When you wake up on a Friday and see that your salary was automatically deposited to your bank account, that’s ACH.
When you pay a bill online and save the hassle of writing and mailing a check, or set your mortgage, car loan and other recurring payments to automatically pay on the day of the month you choose, that’s ACH.
Those are just some of the ways that tens of millions of Americans use ACH, or the Automated Clearing House Network. Whether you know it as Direct Deposit, direct pay or electronic check, ACH is at your service handling everything from Social Security and salaries to mortgage and credit card payments and more. Just set it and forget it—no more worrying about getting payments in on time.
See ACH in Action
How Direct Deposit and Direct Payment Work
Direct Deposit is fast and reliable, and it’s the way 93% American workers get paid and it puts consumers in control of their finances. They can access their money quickly, pay no additional fees to receive their pay. In addition to payroll, Direct Deposit can be used to receive reimbursements, bonuses and more.

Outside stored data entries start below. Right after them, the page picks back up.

# Output of a DFT surrogate for materials that may not exist

When rhombohedral BiSnNi (#166) is calculated with ML-r²SCAN+rVV10, the D(EF) is 0.370 per eV per atom.

We ran ML-DFT (r2SCAN) on hexagonal Sn2Ti4YLa (#187) and found that its solar-weighted absorptance of an optically thick sample is 45.4 %.

When orthorhombic Al2DySi (#62) is calculated with ML-DFT (r2SCAN), the Young's modulus is 148 GPa.

We ran ML-DFT (r2SCAN) on NaGdBe2H8 (R3c) and found that its n-type DOS effective mass is 18.8 m0.

When monoclinic C5H6N3BaO7(100) surface (#11) is calculated with ML-r²SCAN+rVV10, the estimated band gap at the surface is 2.80 eV.

When PbZrTiSnO6 (R3m) is calculated with ML-r²SCAN shifted to the HSE06 gap, the νd is 15.2.

When monoclinic In2CaF8 (#12) is calculated with ML-DFT (r2SCAN), the ε0 − ε∞ is 5.1.

We ran ML-r²SCAN+rVV10 shifted to the HSE06 gap on triclinic C14H24F4O4Be (#2) and found that its long-wavelength birefringence is 0.111.

We ran ML-r²SCAN+rVV10 shifted to the HSE06 gap on orthorhombic HfOF2 (#29) and found that its optical birefringence at 589 nm is 0.069.

We ran ML-DFT (r2SCAN) on MgPtZnGe2 (I-4m2) and found that its interband imaginary permittivity ε″ at 1.25 eV is 19.4.

We ran ML-DFT (r2SCAN) on orthorhombic Ba2GeSi3 (#44) and found that its maximum Drude plasma frequency is 4.82 eV.

When orthorhombic Ni4Sc3Ge4 (#25) is calculated with ML-DFT (r2SCAN), the bulk resistivity times mean free path along the axis where the product is largest is 51 ×10⁻¹⁶ Ω m².

We ran ML-r²SCAN+rVV10 shifted to the HSE06 gap on monoclinic C16H12O2Se2 (#14) and found that its 589 nm absorption coefficient due to k-conserving transitions is 0.0 per μm.

When monoclinic CuSbSe3 (#12) is calculated with ML-r²SCAN+rVV10, the E_coh with spin-orbit coupling is 3.06 eV per atom.

When tetragonal Pd12Y3Si (#123) is calculated with ML-DFT (r2SCAN), the interband imaginary permittivity ε″ at 0.5 eV is 36.3.

We ran ML-DFT (r2SCAN) on Na2LaAtO6 (I-4) (at 300 K) and found that its four-phonon percentage of the total scattering rate of heat-carrying phonons is 13.9.

When tetragonal V2Cu2MgO8 (#122) is calculated with ML-r²SCAN and HSE06, the hydrostatic charge coefficient dh (absolute value) is 0.09 pC/N.

We ran ML-r²SCAN+rVV10 on PmCuC2 (Cc) (remark: 4f moments left out) and found that its magnitude of the spin polarization at the Fermi level is 3.2 %.

When a neutral O-site vacancy in rhombohedral CaMg2B6O12 (#148) (under oxygen-rich conditions) is calculated with ML-DFT (r2SCAN), the Δμ_tot is -0.01 Bohr magnetons.

When ScIn3N4 (Cm) is calculated with ML-DFT (r2SCAN), the highest zone-centre LO frequency is 665 cm^-1.

We ran ML-DFT (r2SCAN) on rhombohedral NpFrF6 (#148) and found that its energy difference from the first conduction band to the next with the same spin is 0.00 eV.

When rhombohedral Cu2CdNb2TaSe15 (#160) is calculated with ML-DFT (r2SCAN), the net magnetization is 0.002 μB/atom.

When hexagonal Ru3La5 (#193) is calculated with ML-DFT (r2SCAN), the N(EF) including spin-orbit coupling is 0.66 per eV per atom.

We ran ML-DFT (r2SCAN) on tetragonal Al4CoZn2 (#139) and found that its bulk modulus is 101 GPa.

When Nd2TcN3 (Immm) is calculated with ML-DFT (r2SCAN), the lowest plasmon frequency is 12.7 eV.

We ran ML-DFT (r2SCAN) on CoRh10 (C2/m) (remark: probably metallic, and in good metals electrons carry most of the heat) and found that its lower limit of lattice thermal conductivity is 1.30 W/m-K.

When Sc5Al4 (P63/mcm) is calculated with ML-DFT (r2SCAN), the single-crystal elastic constant C44 is 46.3 GPa.

When cubic Co16Ti6Si7 (#225) is calculated with ML-DFT (r2SCAN), the width of the largest phonon bandgap is 37 cm^-1.

When spinel Lu2FeS4(110) surface is calculated with ML-DFT (r2SCAN), the estimated band gap at the surface is 0.10 eV.

We ran ML-r²SCAN+U on Cu4VI6F (Cm) and found that its density is 4.95 g/cm3.

We ran ML-DFT (r2SCAN) on triclinic Al4Sc2SrAs2S12 (#2) and found that its electron effective mass along [001] is 2.49 m0.

We ran ML-r²SCAN+rVV10 on Ba2SrMgTe4 (P2/m) (at 300 K) and found that its median group velocity of heat-carrying phonons is 1.64 km s⁻¹.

Split Deposit allows your employees to direct a fixed amount or percentage of their pay into a savings or investment account each pay period.
Direct Payment is the electronic transfer of funds to make payments – whether sending or receiving. Direct Payment allows consumers to pay their bills or tuition, donate to a favorite charity, make a purchase, or send money to a friend or family member electronically from a checking or savings account.
In 2019, the ACH Network processed 24.7 billion payments, marking the fifth consecutive year in which it added more than 1 billion new payments. Those include Direct Deposit via ACH of salaries, dividends and Social Security and other government benefits, and Direct Payment via ACH for bill payments including utilities and mortgages, as well as charitable giving, tuition, subscription services, and person-to-person (P2P) and business-to-business (B2B) payments. The total value of these payments exceeded $55.8 trillion.
In 1974 people carried dimes to make calls from payphones and copies were made on a mimeograph. A lot has changed, and so has Nacha and the ACH Network. The network continues to grow and provide greater services to consumers and businesses.
Network Administration Fees
One of the ways that financial institutions help sustain a healthy ACH Network is through Network Administration Fees.
Each depository financial institution that transmits or receives ACH entries is required to pay Nacha an Annual Fee and a Per-Entry Fee for costs associated with the administration of the ACH Network. The fee amounts are set to recover costs of the ACH Network administrative functions, which Nacha performs for the industry on an “at-cost” basis.